What the task requires: The answer is to be an exact copy of the lines below running from the line with "Within HSE06, Cd2ZnSSe2" down to the line with "Co4NiCu3 in R-3m", both ends included, and nothing more.

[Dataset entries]
========================================================================

Within rigid-ion Morse (force field), CaZnO2 in Pmmn, No. 59 (-1.2% biaxial strain in the (001) plane) is found to have a cell volume per atom of 11 Å³ per atom.
RbAlAsH in P63mc, No. 186 was studied in vdW-DF3-opt1, where its cell volume per atom equals 23 Å³ per atom.
Sn2TiSe3Te3 in Cm, No. 8 was studied in rev-vdW-DF2, where its cell volume per atom equals 28 Å³ per atom.
InSH in Pm, No. 6 (+1% uniaxial strain along [001]) was studied in PET-MAD-S 1.6+D3(BJ) (machine-learned potential), where its cell volume per atom equals 22 Å³ per atom.
Ru in Fm-3m, No. 225 was studied in AM05, where its cell volume per atom equals 13 Å³ per atom. As measured, Ru (P63/mmc) has a volume of 13.57 Å³/atom (diffraction).
In2Ga4Te5Se in Cm, No. 8 (-1.5% biaxial strain in the (010) plane) was studied in r²SCAN+D3(BJ), where its cell volume per atom equals 31 Å³ per atom.
In2Au4BiSb in Amm2, No. 38 (-0.8% uniaxial strain along [010]) was studied in r²SCAN, where its cell volume per atom equals 22 Å³ per atom.
NbCo2Cu in I4/mmm was studied in PBEsol, where its cell volume per atom equals 12 Å³ per atom.
Within r²SCAN, Ni2Cu2Al3 in I4mm, No. 107 (+2.4% biaxial strain in the (001) plane) is found to have a cell volume per atom of 12 Å³ per atom.
Within PBEsol, ordered Hf0.5Ti1.5P in I4mm, No. 107 is found to have a cell volume per atom of 15 Å³ per atom.
C6Br6 in P21/c, No. 14 was studied in HSE06+D3, where its cell volume per atom equals 23 Å³ per atom.
RuAg2CuO4 in P2/m was studied in MACE-MPA-0 (machine-learned potential), where its cell volume per atom equals 13 Å³ per atom.
Fe3C in P6322, No. 182 (-2.25% biaxial strain in the (0001) plane) was studied in PET-OMat-S (machine-learned potential), where its cell volume per atom equals 10 Å³ per atom. Experiment gives unstrained Fe3C (Pnma) a volume of 9.67 Å³/atom (140 K, diffraction).
Within MACE-MPA-0 (machine-learned potential), Sc5Sb4Se in Immm, No. 71 is found to have a cell volume per atom of 25 Å³ per atom.
Within SevenNet-0 (machine-learned potential), VAg5 in P2/m (at 1.5 GPa) is found to have a cell volume per atom of 17 Å³ per atom.
LiAlSe2 in Cm, No. 8 was studied in PBEsol, where its cell volume per atom equals 23 Å³ per atom.
NiAg2CuO4 in P2/m, No. 10 (-0.5% biaxial strain in the (001) plane) was studied in r²SCAN, where its cell volume per atom equals 11 Å³ per atom.
ordered Sr0.5Ca0.5SnO3 in Pmn21, No. 31 was studied in r²SCAN, where its cell volume per atom equals 13 Å³ per atom.
TiNb2 in Cmcm, No. 63 (-2% biaxial strain in the (100) plane) was studied in r²SCAN, where its cell volume per atom equals 17 Å³ per atom.
BiInSe2Te in R-3m was studied in PET-OMat-S+D3(BJ) (machine-learned potential), where its cell volume per atom equals 28 Å³ per atom.
Within EAM (force field), Fe3PdNi12 in P4/mmm, No. 123 is found to have a cell volume per atom of 11 Å³ per atom.
Within PET-OMAD-S (machine-learned potential), HgSnBi2 in Fm-3m, No. 225 (at 3 GPa) is found to have a cell volume per atom of 26 Å³ per atom.
Within r²SCAN, Pt7Cu in Fm-3m, No. 225 (-2% uniaxial strain along [111]) is found to have a cell volume per atom of 15 Å³ per atom. When unstrained Pt7Cu (Fm-3m) is measured, the volume is 14.77 Å³/atom (diffraction).
Within PBEsol, epsilon-Ti2N in P42/mnm is found to have a cell volume per atom of 12 Å³ per atom. As measured, it has a volume of 12.37 Å³/atom (diffraction).
Pb4Cd2Te5Se in C2/m (-2% biaxial strain in the (001) plane) was studied in HSE06, where its cell volume per atom equals 31 Å³ per atom.
Within PBEsol, AlIn2Sb3 in Imm2, No. 44 (-2% uniaxial strain along [100]) is found to have a cell volume per atom of 25 Å³ per atom.
Within HSE06, Cs2CuSnTeSe3 in Cm, No. 8 is found to have a cell volume per atom of 35 Å³ per atom.
Within HSE06, Cd2ZnSSe2 in Cmc21 (-1.2% uniaxial strain along [100]) is found to have a cell volume per atom of 26 Å³ per atom.
Within r²SCAN, Cd7Se3Te4 in R3m, No. 160 is found to have a cell volume per atom of 33 Å³ per atom.
LaAu2Hg2 in I4/mmm was studied in HSE06, where its cell volume per atom equals 24 Å³ per atom.
Co4NiCu3 in R-3m was studied in r²SCAN, where its cell volume per atom equals 11 Å³ per atom.
Within PBEsol, Nb5Se4 in I4/m is found to have a cell volume per atom of 18 Å³ per atom.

========================================================================

Expected output:
Within HSE06, Cd2ZnSSe2 in Cmc21 (-1.2% uniaxial strain along [100]) is found to have a cell volume per atom of 26 Å³ per atom.
Within r²SCAN, Cd7Se3Te4 in R3m, No. 160 is found to have a cell volume per atom of 33 Å³ per atom.
LaAu2Hg2 in I4/mmm was studied in HSE06, where its cell volume per atom equals 24 Å³ per atom.
Co4NiCu3 in R-3m was studied in r²SCAN, where its cell volume per atom equals 11 Å³ per atom.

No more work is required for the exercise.